> **THE TASK**: The entries below hold a line with "orthorhombic MgZn₂Se₂Te (Cmc2₁, No." and a line with "trigonal SrMgAu₂Ge₂ (P3̄m1, No.". Return those lines and all that lie between them, exactly and only.

Records contained in a dataset:
Simulation summary

When URb2SCl5 [I4mm] is calculated with r²SCAN+U shifted to the HSE06 gap, the static refractive index n(0) is 1.82, the high-frequency dielectric constant ε∞ is 3.30, the real part of the complex refractive index at 589 nm is 1.88, the long-wavelength birefringence is 0.153, the birefringence at 589 nm is 0.200 and the Abbe coefficient is 15.

We ran r²SCAN shifted to the HSE06 gap on lithium radium rhenium oxide (LiRa2ReO6) [Fm-3m] and found that its static refractive index n(0) is 2.21, its high-frequency dielectric constant ε∞ is 4.87, its real part of the complex refractive index at 589 nm is 2.31, its Abbe coefficient is 15, its absorption threshold for vertical transitions at α = 1 μm⁻¹ is 3.65 eV and its calculated excess of the optical onset over the energy gap is 0.33 eV.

DFT results

| Crystal | Space group | Theory | Remark | Alloy formation enthalpy from the Cm parent compounds NbPt₂Se₃Te₃ and NbPt₂S₃Te₃ [meV/atom] |
|---|---|---|---|---|
| NbPt₂S₂SeTe₃ | Cm, No. 8 | PET-OMAD-S (machine-learned potential) | doubtful: it includes the strain energy of another functional's geometry | -6.800 |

DFT results

NaAs [#123]
functional: PBEsol
remark: doubtful
density of states within about 0.2 eV of the Fermi level: 0.295 states/eV per atom

Ba2SnTiO6 [P4mm]
functional: r2SCAN
volume: 13.6 Å³/atom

Simulation summary

B₇NP₆ (I4̄m2, tetragonal), (001) in-plane biaxial strain of +3%, no out-of-plane cell relaxation
functional: SevenNet-0 (machine-learned potential)
strain-induced change in total energy: 21.81 meV per atom
average of the two in-plane principal stresses (tension taken as positive): 10.19 GPa

moganite (silicon dioxide) (C2/c, monoclinic), +3% axial strain in the [100] direction
functional: GGA-PBEsol
strain-induced change in total energy: 1.727 meV per atom
uniaxial tensile stress (negative in compression): 1.844 GPa

ZrMnGe (I4/mmm), +0.75% uniaxial strain along [001]
functional: LDA
remark: doubtful
strain-induced change in total energy: 0.487 meV per atom
uniaxial tensile stress (negative in compression): 1.155 GPa

m-zirconium dioxide, +4.5% shear, axes [100] and [010]
functional: vdW-DF2
strain-induced change in total energy: 8.464 meV per atom
shear stress: 4.632 GPa

Ti₆Al₃C₂N (P6₃22, hexagonal), (0001) in-plane biaxial strain of +1.5%
functional: PET-OMat-S (machine-learned potential)
strain-induced change in total energy: 5.958 meV per atom
average of the two in-plane principal stresses (tension taken as positive): 4.535 GPa

AgCdHgBSe₄ (I4̄, tetragonal), +2% axial strain in the [100] direction
functional: GGA-PBEsol
strain-induced change in total energy: 1.039 meV per atom
uniaxial tensile stress (negative in compression): 0.731 GPa

Ti₄GaSn (P6̄m2, hexagonal), (0001) in-plane biaxial strain of +0.5%
functional: PET-MAD-S 1.6 (machine-learned potential)
strain-induced change in total energy: 0.778 meV per atom
average of the two in-plane principal stresses (tension taken as positive): 1.427 GPa

Rb₃TcO₄ (I4̄2m, tetragonal), +1% axial strain in the [100] direction
functional: r²SCAN
strain-induced change in total energy: 0.298 meV per atom
uniaxial tensile stress (negative in compression): 0.496 GPa

ordered Ga₀.₈₇₅Al₀.₁₂₅Te₀.₁₂₅Se₀.₈₇₅ (P3m1, trigonal), +1% axial strain in the [11̄00] direction
functional: MACE-MPA-0+D3(BJ) (machine-learned potential)
strain-induced change in total energy: 0.552 meV per atom
uniaxial tensile stress (negative in compression): 0.702 GPa

ordered Ni₃Si₀.₅Ge₀.₅ (P4/mmm, tetragonal), +2% axial strain along [100] at fixed cross-section
functional: r²SCAN
strain-induced change in total energy: 4.273 meV per atom
uniaxial tensile stress (negative in compression): 6.446 GPa

ordered LaPd₂Ga₀.₅Al₁.₅ (P4̄m2, tetragonal), -3.6% axial strain along [001] at fixed cross-section
functional: PET-OMAD-S (machine-learned potential)
remark: doubtful: it relaxed to a cell whose proportions differ from the given one's by over 8%
strain-induced change in total energy: 9.203 meV per atom
uniaxial tensile stress (negative in compression): -4.506 GPa

CoNi₆Sb (P4/mmm, tetragonal), (110) in-plane biaxial strain of -0.5%
functional: PET-OMat-S (machine-learned potential)
strain-induced change in total energy: 0.517 meV per atom
average of the two in-plane principal stresses (tension taken as positive): -1.407 GPa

DFT results

rock-salt cadmium sulfide(001) slab, 13.5 Å film
functional: DFT-PBEsol
remark: doubtful
work function Φ: 5.12 eV
lab value: CdS (P63mc): work function 5.01 eV

GaAl7 (R-3m), (11-20) surface, 6.9 Å film
functional: WC
work function Φ: 3.87 eV

3R-MoS2 (R3m), sheet, 5 layers
functional: DFT (LDA)
remark: doubtful
electron affinity χ: 4.62 eV
lab value: MoS2 (P63/mmc): electron affinity 4 eV

tetragonal silver gallium sulfide
functional: DFT-PBEsol
lattice parameter along the a axis: 5.650 Å
c-axis length: 10.49 Å
density: 4.796 g/cc
average nearest-neighbor distance ⟨dNN⟩: 2.340 Å
shortest interatomic distance: 2.287 Å
lab value: a = 5.753, c = 10.28 Å (chalcopyrite), density 4.58 g/cm³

crystal & space group & measured & theory & cell volume per atom [A^3/atom] \\
\hline
AlBN2 & Pmc21 & - & r²SCAN & 8.0 \\
ThRu2Ge2 & I4/mmm & - & CHGNet 0.3.0 (machine-learned potential) & 18.5 \\
BaAl4 & I4/mmm & - & GGA-PBE & 23.8 \\
Au3PS3 & R3c & - & PET-MAD-S 1.6 (machine-learned potential) & 21.9 \\
CTe2Ti2 & Fmmm & - & optB88-vdW & 23.3 \\
Ge2Ni2Sr & I4/mmm & - & PET-OMat-S (machine-learned potential) & 18.1 \\
BiKNaNbO6 & F-43m & - & MACE-MPA-0+D3(BJ) (machine-learned potential) & 13.9 \\
Hf2Si8TiV & Cm & - & PET-MAD-S 1.6 (machine-learned potential) & 14.8 \\
CuIn2LiTe4 & I-4 & - & GGA-PBEsol & 30.8 \\
CdO & F-43m & CdO (Fm-3m): volume = 12.94 Å³/atom (diffraction) & GGA-PBEsol & 16.3 \\
Ga3Rb & I-4m2 & - & GGA-PBE & 26.3 \\
AgCo & P-6m2 & - & GGA-PBEsol & 13.8 \\
Ge2NiRu & P21 & - & GGA-PBE & 13.8 \\
rock-salt HfC & Fm-3m & - & AM05 & 12.2 \\
ordered Ga0.75Al0.25P0.75Sb0.25 & Pmm2 & - & PET-OMat-S (machine-learned potential) & 22.9 \\
La2Sn3Zn6 & P-62m & - & r²SCAN & 22.0 \\
O4TiV & Pmn21 & - & GGA-PBEsol & 16.1 \\
full-Heusler MnNi2Sb & - & volume = 13.50 Å³/atom (diffraction) & LDA & 12.9 \\
Bi4I4S3Se & Pm & - & GGA-PBEsol & 30.4 \\
CNTi4 & F222 & - & GFN1-xTB (tight binding) & 12.5 \\
ordered Na0.5Li0.5TiO2 & C2/m & - & MACE-MPA-0 (machine-learned potential) & 10.3 \\
WGe2 & I4/mmm & - & GGA-PBE & 15.6 \\
BN2Sb & R3m & - & MACE-MPA-0 (machine-learned potential) & 10.8 \\
Bi2Se & P-3m1 & - & PET-MAD-S 1.6 (machine-learned potential) & 31.8 \\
Simulation summary

| crystal | space group | system | theory | remark | maximum zone-center phonon frequency (no LO-TO splitting) [cm^-1] |
|---|---|---|---|---|---|
| trigonal Cs₂YLuS₄ | #164 | fixed Cs₂LaLuS₄ cell | r2SCAN+D3(BJ)-ATM | without LO-TO splitting | 287 |
| rhombohedral Y₃C₂ | #166 | - | rVV10 | without LO-TO splitting | 514 |
| trigonal LaAl₂Si₂ | #164 | biaxially strained by +1% in the (0001) plane | HISS | without LO-TO splitting | 375 |
| hexagonal TiNiSb | #186 | - | PET-OMat-S (machine-learned potential) | without LO-TO splitting | 235 |
| cubic GeF₃ | #225 | - | GGA-PBEsol | without LO-TO splitting | 593 |
| ZrMn2O6 | P-31m | - | r²SCAN | not the ground state; without LO-TO splitting | 767 |
| rhombohedral CuGePSe | #160 | - | GGA-PBEsol | without LO-TO splitting | 378 |
| rhombohedral LuFClI | #160 | - | r2SCAN+D3(BJ) | without LO-TO splitting | 350 |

Simulation summary

MnCd8Ge7P16 (space group I-4) by r2SCANh => magnetic moment 0.09 μB/atom
Sn2Mo (10-10) surface (space group No. 180) by r2SCAN => γ_surf 1.19 J m-2
Ta2Ba3S7 (space group No. 139) by r2SCAN => formation energy from the elements -1.84 eV/atom
In7Zn8BP8S8 (space group No. 160), spin-paired calculation by B3LYP => calculated VBM–CBM gap 1.77 eV
La3Ag4Al4 (space group Immm), neutral La vacancy, La-rich by r2SCAN => formation energy 3.29 eV
cubic perovskite BaNbO3 (space group Pm-3m), face: (1 0 0) by r2SCAN => γ_(100) for the most stable termination 0.72 J m-2
AgGeSiP3 (13-3) surface (space group No. 9) by r2SCAN => γ_surf 0.71 J m-2
AlBiTeO6 (space group No. 163) by r2SCAN+rVV10 => G-modulus 78 GPa, E-modulus 202 GPa
AlAgMg2 (space group No. 225) by r2SCAN => mass density 4.09 g cm⁻³, formation energy with respect to competing phases 93 meV atom⁻¹, cohesive energy (E_coh) 2.51 eV/atom, total DOS at the Fermi energy 0.31 per eV per atom
AgP15 (space group No. 2), scheme: MBD-FI, parts: layers by HSE06 without dispersion (on r2SCAN+rVV10's structures) => exfoliation energy per unit area from dispersion-uncorrected HSE06 1.5 meV/Å²
MoHoC2 (space group No. 62) by r2SCAN => G-modulus 115 GPa, E-modulus 292 GPa
VHfO4 (010) surface (space group No. 13), on: cation by r2SCAN+U => E_ads(CO) on a metal or metalloid ion -0.38 eV, E_ads(H2O) on a metal or metalloid ion -1.10 eV, cation-site adsorption energy of CO relative to that of H2O 0.73 eV
HfMgO3 (space group No. 161) by r2SCAN+rVV10 => V/N 11.2 A^3/atom
AlHf2N MAX phase, spin-paired calculation by r2SCAN => V/N 15.6 A^3/atom
Ga2Co5Fe (space group No. 123) by r2SCAN => formation energy from the elements -0.18 eV/atom
Cu9SrSi4 (space group No. 140) by r2SCAN (remark: −2.03 eV on another face) => DFT-r2SCAN adsorption energy of atomic sulfur -1.61 eV
ordered ZnSn0.5Si0.5P2 (space group No. 82), substitutional Li on the Zn site (Li_Zn) by derived from HSE06 and from a hydrogen-like model (on r2SCAN's band mass) => depth of the dopant acceptor level from the nearest band edge 0.04 eV
Bi3Pt2Ca3 (space group No. 63) by r2SCAN+rVV10 => magnetic moment 0.00 μB/atom
TlRh2Sc (space group No. 225) by r2SCAN => bulk modulus 161 GPa
C14 Laves phase Mg2Ba (0001) surface by r2SCAN+rVV10 => workfunction 2.33 eV
Tm4Ru3Zn (space group Im-3m) by r2SCAN => formation energy from the elements -0.47 eV/atom
Rb2Te5 (space group No. 12) by HSE06 => calculated smallest valence-to-conduction band separation at the same k-point 1.09 eV, calculated E_gap with SO coupling 0.75 eV
In3Sc10Te3 (space group No. 189) by PBEsol => formation energy from the elements -0.71 eV/atom
chalcopyrite GaAgSe2 (space group No. 122), neutral missing Ag atom (v_Ag) by r2SCAN => vacancy-induced change in total magnetic moment 0.00 Bohr magnetons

First-principles data

[HSE06] NbTbBa2O6 (I4/m) (remark: 4f levels left out): calculated bandgap = 4.60 eV
[HSE06] TaGe2 (Pnma): calculated bandgap = 0.00 eV; vs measured: TaGe2 (phase not stated): band gap 0 eV (metallic, no gap)
[r²SCAN] TlPd15Th4 (P4/m): calculated bandgap = 0.00 eV
[HSE06] ZnFeGe2O6 (C2/c): calculated bandgap = 1.56 eV
[r²SCAN+rVV10] RbCrF6 (R-3): calculated bandgap = 0.65 eV
[r²SCAN] WAl (P4/nmm): calculated bandgap = 0.00 eV
[HSE06] HfCdCl6 (P-31c): calculated bandgap = 5.06 eV
[HSE06] NbSiO4 (I4_1/a): calculated bandgap = 2.94 eV
[HSEsol] SnMg15Te8S8 (C2): calculated bandgap = 2.10 eV
[HSE06] Sr4MoO6 (R-3c): calculated bandgap = 1.77 eV
[HSE06] GaBe2CuS4 (I-42m): calculated bandgap = 3.39 eV
[HSE06] K4SrU3O12 (Im-3m): calculated bandgap = 4.00 eV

rVV10 run on TaSnSSe3 (Pm), sheet, 2 layers finished: calculated energy gap = 0.00 eV
optB88-vdW run on Ga4Pd6Y (P-6m2, #187), neutral Y on the Pd site (Y_Pd) (4-fold site), periodic cell with 33 atoms finished: density of states within about 0.4 eV of the Fermi energy = 0.409 states/eV per atom
DFT (LDA) run on ordered Nb2Se1.5S1.5 (Pm, #6) finished: density of states within about 0.4 eV of the Fermi energy = 0.501 states/eV per atom
DFT-r2SCAN run on InAuPd3 (Cmcm, #63) finished: density of states within about 0.2 eV of the Fermi energy = 0.410 states/eV per atom
PET-OMAD-S (machine-learned potential) run on Ga7Cu2Sr3 (C2/m, #12) finished: VRH shear modulus G = 38.55 GPa, polycrystalline Young's modulus (Hill) = 94.11 GPa, Poisson's ratio from the Hill-averaged bulk and shear moduli = 0.221, longitudinal wave velocity of the polycrystalline aggregate = 4.168 km s⁻¹, shear sound speed (polycrystalline) = 2.496 km s⁻¹, θ_D from elastic constants = 304.8 K
DFT-HSE06 run on Hf2ScCaN4 (Imma, #74) finished: calculated energy gap = 0.00 eV
BLYP run on Heusler Ni2LiGe (Fm-3m, #225), Pt on the Ni site (Pt_Ni), substitution level 1/16 finished: density of states within about 0.4 eV of the Fermi energy = 0.569 states/eV per atom
DFT-r2SCAN run on Sn3Pd4Sr2As (P-4m2, #115), Ag on the Pd site (Ag_Pd) (site 3 of 3), substitution level 1/16 finished: substitution energy E_sub = 1.00 eV
DFT-r2SCAN run on BiPd6La (P4/mmm, #123), neutral interstitial Pd (Pd_i), periodic cell with 32 atoms finished: density of states within about 0.4 eV of the Fermi energy = 0.380 states/eV per atom
TASK run on Hg2Yb, slab cut parallel to the (11-20) plane, thickness t ≈ 10 Å (remark: doubtful) finished: density of states within about 0.2 eV of the Fermi energy = 0.676 states/eV per atom
r2SCAN+D3(BJ) run on Ga4Zn3AgY2 (P-4m2, #115), In on the Zn site (In_Zn) (4-fold site), substitution level 1/12 finished: substitution energy E_sub = -0.01 eV
DFT-PBEsol run on Zn4Cu4Ca, slab cut parallel to the (101) plane, thickness ≈ 11 Å, indices referred to the ordered cell, Mn substituted for the outermost Cu finished: density of states within about 0.2 eV of the Fermi energy = 0.521 states/eV per atom, spin polarization P close to the Fermi level = -16.07 %, maximum site-projected spin moment = 3.933 μB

We ran r²SCAN on YPd2O4 (space group I41/a, tetragonal) and found that its interband contribution to ε2 at 0.5 eV is 4.6, its interband contribution to ε2 at 0.75 eV is 2.9, its interband contribution to ε2 at 1 eV is 3.0, its interband contribution to ε2 at 1.25 eV is 3.1, its interband contribution to ε2 at 1.5 eV is 3.0 and its interband contribution to ε2 at 2 eV is 1.2.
{"compound": "tetragonal CuInSiTe4", "space_group": "#82", "method": "r2SCAN meta-GGA", "cell volume per atom [Å³ per atom]": 31.7}
{"compound": "rorisite (CaFCl)", "space_group": "P4/nmm", "method": "r2SCAN meta-GGA", "cell volume per atom [Å³ per atom]": 17.1, "observed": "volume = 17.23 Å³/atom (diffraction)"}
{"compound": "trigonal AlCuF6", "space_group": "#147", "method": "r2SCAN meta-GGA", "remark": "doubtful", "cell volume per atom [Å³ per atom]": 10.7}
{"compound": "Cd6ZrO8", "space_group": "Fm-3m", "system": "at 2 GPa", "method": "MACE-MPA-0 (machine-learned potential)", "cell volume per atom [Å³ per atom]": 14.3}
{"compound": "orthorhombic O2Sr", "space_group": "#62", "method": "rMS-RPBEl", "cell volume per atom [Å³ per atom]": 18.3, "observed": "O2Sr (I4/mmm): volume = 13.76 Å³/atom (diffraction)"}
{"compound": "monoclinic C4Ge5Si7", "space_group": "#6", "system": "+1% uniaxial strain along [001]", "method": "MACE-MPA-0 (machine-learned potential)", "cell volume per atom [Å³ per atom]": 15.7}
{"compound": "wurtzite InN", "method": "GFN1-xTB (tight binding)", "cell volume per atom [Å³ per atom]": 17.4, "observed": "volume = 15.39 Å³/atom (diffraction)"}
{"compound": "monoclinic HfSe3", "space_group": "#11", "method": "HSE06+D3", "cell volume per atom [Å³ per atom]": 23.7}
{"compound": "rhombohedral AgCo2In2Pd3", "space_group": "#160", "method": "DFT (PBEsol)", "cell volume per atom [Å³ per atom]": 15.2}
{"compound": "hexagonal Fe3Ta2V", "space_group": "#194", "method": "r2SCAN meta-GGA", "remark": "doubtful", "cell volume per atom [Å³ per atom]": 13.8}
{"compound": "NbCo3Te4", "space_group": "P-43m", "method": "DFT (PBEsol)", "cell volume per atom [Å³ per atom]": 21.8}
{"compound": "orthorhombic BiSbSiZn", "space_group": "#24", "method": "r2SCAN meta-GGA", "cell volume per atom [Å³ per atom]": 28.8}
{"compound": "LaFeNb2O7Br", "space_group": "P4/mmm", "method": "DFT (PBEsol)", "cell volume per atom [Å³ per atom]": 14.8}
{"compound": "Mo3RuIrPt", "space_group": "Amm2", "system": "-2.4% uniaxial strain along [001]", "method": "PET-OMat-S (machine-learned potential)", "cell volume per atom [Å³ per atom]": 14.9}
{"compound": "AgMnF3", "space_group": "Pm-3m", "method": "DFT-LDA", "cell volume per atom [Å³ per atom]": 12.5}
{"compound": "Pb6Zn4Se2TeS7", "space_group": "Pm", "method": "r2SCAN meta-GGA", "cell volume per atom [Å³ per atom]": 25.9}
{"compound": "rhombohedral Cr3S4", "space_group": "#148", "system": "at 8 GPa", "method": "mBEEF", "cell volume per atom [Å³ per atom]": 14.8, "observed": "Cr3S4 (C2/m) at ambient pressure: volume = 15.71 Å³/atom (diffraction)"}
{"compound": "trigonal As4CaMg5", "space_group": "#164", "method": "HSE06 hybrid DFT", "cell volume per atom [Å³ per atom]": 22.2}
{"compound": "cubic Br3HgK", "space_group": "#221", "method": "DFT (PBEsol)", "cell volume per atom [Å³ per atom]": 33.2}
{"compound": "TiMn2Se6", "space_group": "P-3m1", "system": "at 2 GPa", "method": "r2SCAN+rVV10", "cell volume per atom [Å³ per atom]": 20.3}
{"compound": "BaPb2Te3", "space_group": "P-3m1", "method": "DFT (PBEsol)", "cell volume per atom [Å³ per atom]": 36.2}
{"compound": "tetragonal AuNiSn4", "space_group": "#123", "method": "r2SCAN meta-GGA", "cell volume per atom [Å³ per atom]": 22.7}
{"compound": "trigonal HfS4Se6Sn4", "space_group": "#156", "system": "+2% biaxial strain in the (0001) plane", "method": "r2SCAN+rVV10", "cell volume per atom [Å³ per atom]": 25.4}
{"compound": "monoclinic N", "space_group": "#12", "system": "at 1 GPa", "method": "r2SCAN+D3(BJ)", "cell volume per atom [Å³ per atom]": 17.0}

First-principles data

| Formula | Symmetry | System | Method | Energy of formation [eV/atom] |
|---|---|---|---|---|
| Zn3HfO5 | P21/c | - | r²SCAN | -2.33 |
| Mg3VN2Se2 | P21/m | - | r²SCAN+rVV10 | -1.29 |
| Co2CuGe3 | Pmc21 | - | r²SCAN | -0.01 |
| CsLiMgH4 | P-6 | - | r²SCAN | -0.34 |
| Ag2ZnRuO4 | C2/m | - | r²SCAN | -0.90 |
| ZnGaPO | P21 | - | r²SCAN+rVV10 | -1.05 |
| Cu5GaO4 | P-3m1 | no spin | r²SCAN | -0.83 |
| Sr3SnOSe4 | Pca21 | - | r²SCAN | -1.95 |
| Co(CO3)F | Pnma | - | r²SCAN+U+rVV10 | -1.51 |
| ZnIn2SnO6 | R3 | - | r²SCAN+rVV10 | -1.84 |
| Sc3O4 | P-3m1 | - | r²SCAN | -3.54 |
| RuReO4 | Pnc2 | - | r²SCAN | -1.43 |
| Zn5Fe2O8 | R3m | - | r²SCAN+U | -1.67 |
| NiCr3O6 | P-1 | - | r²SCAN+U | -2.03 |
| NaSr8Ta3O15 | P3 | - | r²SCAN | -3.01 |
| In2MoO6 | C2/c | - | r²SCAN | -1.92 |
| Cu5FeAlRh5O13 | P3m1 | - | r²SCAN+U | -1.20 |
| MgHg2CoTe4 | I-42m | - | r²SCAN+rVV10 | -0.31 |
| Cu2Be2O5 | Pca21 | - | r²SCAN | -1.60 |
| MnCoGe2 | Cmcm | - | r²SCAN | -0.01 |
| Mn2Sc2Se5 | I4/mmm | - | r²SCAN+rVV10 | -1.26 |
| NdMn2Si2 | I4/mmm | - | r²SCAN | -0.62 |
| Ru3S5F2 | Pc | - | r²SCAN+rVV10 | -1.02 |
| Mn3In2Ga2Al2Te12 | Pmm2 | - | r²SCAN+rVV10 | -0.45 |
| Bi14Mo5O36 | C2 | - | r²SCAN+rVV10 | -1.71 |
| 2H-barium nickelate | - | - | r²SCAN | -1.96 |
| half-Heusler YPdSb | F-43m | - | r²SCAN | -1.24 |
| Sc2GaTiO6 | Pbcm | - | r²SCAN+U | -3.30 |
| FeCo3 | P-6m2 | - | r²SCAN | 0.07 |
| KCaGd2Y3O5Cl6 | Cm | - | HSE06 | -2.93 |
| TiNb2As5 | C2/m | no spin | r²SCAN+rVV10 | -0.65 |
| Mn3Fe2Al3 | P63/mcm | - | r²SCAN | -0.19 |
Calculated properties

monoclinic CuSbS₃ (C2/m, No. 12); PBEsol; formation energy per atom: -0.04 eV/atom
Au2Cu2SnSb (I4mm); r2SCAN+D3(BJ)-ATM+SOC; formation energy per atom: -0.03 eV/atom
orthorhombic Nb₂Mn₂FeAl (Cmcm, No. 63); PET-OMat-S (machine-learned potential); formation energy per atom: -0.28 eV/atom
cubic NaHgPbSb (F4̄3m, No. 216); MACE-MPA-0 (machine-learned potential); formation energy per atom: -0.17 eV/atom
monoclinic Co₅NiAl₆ (P2/m, No. 10); r2SCAN; formation energy per atom: -0.58 eV/atom
hexagonal Y₂PTe (P6₃/mmc, No. 194); LDA (remark: doubtful: it includes the strain energy of another functional's geometry); formation energy per atom: -1.69 eV/atom
NiCoRuSi2 (Pmma); r2SCAN; formation energy per atom: -0.37 eV/atom
tetragonal ordered CdS₀.₈Se₀.₂ (I4̄, No. 82); r2SCAN+rVV10; formation energy per atom: -0.81 eV/atom
orthorhombic MgZn₂Se₂Te (Cmc2₁, No. 36); r2SCAN; formation energy per atom: -0.94 eV/atom
trigonal SrMgAu₂Ge₂ (P3̄m1, No. 164); PET-MAD-S 1.6 (machine-learned potential); formation energy per atom: -0.54 eV/atom
hexagonal Co₂Al₅ (P6₃/mmc, No. 194); optB86b-vdW (remark: doubtful: it includes the strain energy of another functional's geometry); formation energy per atom: -0.47 eV/atom; vs experiment: formation enthalpy = -294 kJ/mol (ε)
cubic CoSe₂ (Fd3̄m, No. 227); LDA (remark: doubtful: it includes the strain energy of another functional's geometry); formation energy per atom: -0.33 eV/atom; vs experiment: CoSe2 (phase not stated): formation enthalpy = -118.4 kJ/mol, or -0.409 eV/atom (298.15 K, direct synthesis calorimetry)
triclinic BaGe₇As₃P₉ (P1, No. 1); SevenNet-l3i5 (machine-learned potential); formation energy per atom: -0.17 eV/atom
orthorhombic CuC₂N₃ (Cmcm, No. 63); HSE06+D3(BJ); formation energy per atom: 0.37 eV/atom
Mg2Ge2S3Te3 (Cm); MACE-MPA-0 (machine-learned potential) (remark: doubtful: it relaxed to a cell whose proportions differ from the given one's by over 8%); formation energy per atom: -0.43 eV/atom
orthorhombic TiTaNi₂Si₄ (Pmm2, No. 25); RPA@r2SCAN; formation energy per atom: -0.31 eV/atom
tetragonal NiSi (P4/mmm, No. 123); LDA (remark: doubtful: it includes the strain energy of another functional's geometry); formation energy per atom: -0.30 eV/atom; vs experiment: NiSi (Pnma): formation enthalpy = -86.3 kJ/mol
tetragonal CdSnBi₂ (I4̄2d, No. 122); BEEF-vdW (remark: doubtful: it includes the strain energy of another functional's geometry); formation energy per atom: 0.09 eV/atom
trigonal Li₂IrBr₆ (P3̄1m, No. 162); r2SCAN+D3(BJ); formation energy per atom: -1.13 eV/atom
orthorhombic LaFe₂PN (Cmcm, No. 63); LDA (remark: doubtful: it includes the strain energy of another functional's geometry); formation energy per atom: -1.08 eV/atom
triclinic Ba₈ZnHg₃As₂P₆ (P1, No. 1); r2SCAN (remark: doubtful: it includes the strain energy of another functional's geometry); formation energy per atom: -1.02 eV/atom
CsCuF3 (I4/mcm); r2SCAN; formation energy per atom: -2.29 eV/atom
InGaS2 (C2/c); HSE06 (remark: doubtful: it includes the strain energy of another functional's geometry); formation energy per atom: -0.61 eV/atom
Ca4Ag4Te4I3Cl (Cm); r2SCAN+D3(BJ); formation energy per atom: -1.34 eV/atom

Computed values

With LDA, we obtain for a (11-20) slab of Li2UN2 [P-3m1] (6.9 Å thick film) a DOS near E_F (about ±0.2 eV) of 1.173 states/eV per atom, a spin polarisation in the vicinity of the Fermi level of 47.59 % and a largest local magnetic moment (spin contribution) of 1.482 μ_B.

Simulation summary

| Formula | Symmetry | System | Functional | Remark | Result |
|---|---|---|---|---|---|
| ScAl | Pm-3m, no. 221 | Sc-on-Al antisite | PBEsol + dilute-defect thermodynamics with r²SCAN vibrations | not checked against measurements | log10 of the equilibrium defect concentration per lattice site at 400 °C in the stoichiometric crystal -6.2; log₁₀ of the thermal-equilibrium defect concentration per lattice site at 400 °C for an 0.2 at.% Al excess -9.7; log₁₀ of the thermal-equilibrium defect concentration per lattice site at 400 °C for an 0.2 at.% Sc excess -2.7 |
| otherwise H-covered Si(001)-2×1 | - | reaction Al(CH3)3(g) → Al(CH3)2* + CH3* (dissociative adsorption) at the two atoms of one dimer (bare Si and bare Si), 2.36 nm² cell | HSE06-D3(BJ)//r²SCAN+rVV10 | not checked against measurements | energy of adsorption of the unreacted species (exothermic taken as negative) -0.94 eV; energy change on forming the product from the separated reactants -2.86 eV |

> **REPLY TO THE TASK**:
orthorhombic MgZn₂Se₂Te (Cmc2₁, No. 36); r2SCAN; formation energy per atom: -0.94 eV/atom
trigonal SrMgAu₂Ge₂ (P3̄m1, No. 164); PET-MAD-S 1.6 (machine-learned potential); formation energy per atom: -0.54 eV/atom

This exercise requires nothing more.